With her call to the bar, Olsen-Hakongak has become one of the many success stories of the Nunavut Law Program. Her hard-won knowledge in the law is now serving her home community and setting an example for young people who may want to someday follow in her footsteps.
“I work in civil litigation right now, but this is just the starting point. I don’t know where I’ll end up,” she said. “My practice is quite broad. Anything that doesn’t fit within a family matter or a criminal matter is what I deal with. It can include employment, housing, police misconduct, guardianship matters. It really varies on the day.

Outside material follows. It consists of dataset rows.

When GaPb intermetallic (C2/m) (on the lattice of AlPb) is calculated with DFT (PBEsol), the mean nearest-neighbour (NN) spacing is 2.975 Å and the average of the 11 shortest interatomic distances from the Ga site is 3.159 Å.
We ran PBE+D3(BJ) on gray selenium (remark: doubtful: it relaxed to a cell whose proportions differ from the given one's by over 8%) and found that its frequency of the lowest Γ-point optical mode (negative values denote imaginary frequencies) is 125.6 cm-1.
When La2GaAlO6 (R-3) is calculated with WC (remark: doubtful), the harmonic average of the effective mass of holes over crystal directions is 1.637 m_0.
We ran PET-OMAD-S+D3(BJ) (machine-learned potential) on As₂Te₂ClI (P3m1) and found that its heat of formation is -0.32 eV/atom.
We ran PET-OMat-S (machine-learned potential) on ZrTiSi2 (Pmmm) (at 4 GPa) and found that its V/N is 15.9 A^3/atom.
We ran DFT (PBEsol) on tin germanide (SnGe) (P6₃mc) (at 1 GPa) and found that its total density of states (TDOS) at EF is 0.024 states/eV per atom.
When wurtzite GaN (P63mc) is calculated with r2SCAN+D3(BJ)-ATM, the frequency of the lowest Γ-point optical mode (negative values denote imaginary frequencies) is 142.3 cm-1, the ε∞ (isotropic average) is 5.396 and the n∞ (orientational average) is 2.323. In the lab, GaN (P63mc) shows an electronic permittivity of 5.35 (hexagonal, 298 K) and a refractive index of 2.6 (wurtzite, at 360 nm, near band-gap wavelength).
We ran DFT (r2SCAN) on LaScCO (R3m) (remark: doubtful: the gap is so narrow that the bands may be crossed or inverted) and found that its calculated direct gap Eg,dir is 0.193 eV.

Our scope is very broad.”
The variety of the job is one of the key perks she anticipated when interviewing with the LSB for a staff lawyer position.
“In law you are always learning and keeping up with changes, but my interest in, and aptitude for, continued learning was one of the reasons for my interest in civil law,” she said.
Martin Phillipson, Dean of the USask College of Law, said Olsen-Hakongak is the epitome of the students from that program -- deeply committed to community, hard-working, and resourceful.
“I really look forward to seeing what these students do in the long term and how successful they become,” he said.
Of the original 25 students, 21 others graduated with Olsen-Hakongak, and two out of those graduated with Great Distinction, putting them in the top five per cent of the 142-person class.
The Nunavut Law Program was structured a little differently from the traditional three-year JD program. It included an introductory year with exposure to things like the Nunavut land claims agreement, an emphasis on cultural experiences and traditional Inuk laws, and connections to elders who came to speak to the future lawyers.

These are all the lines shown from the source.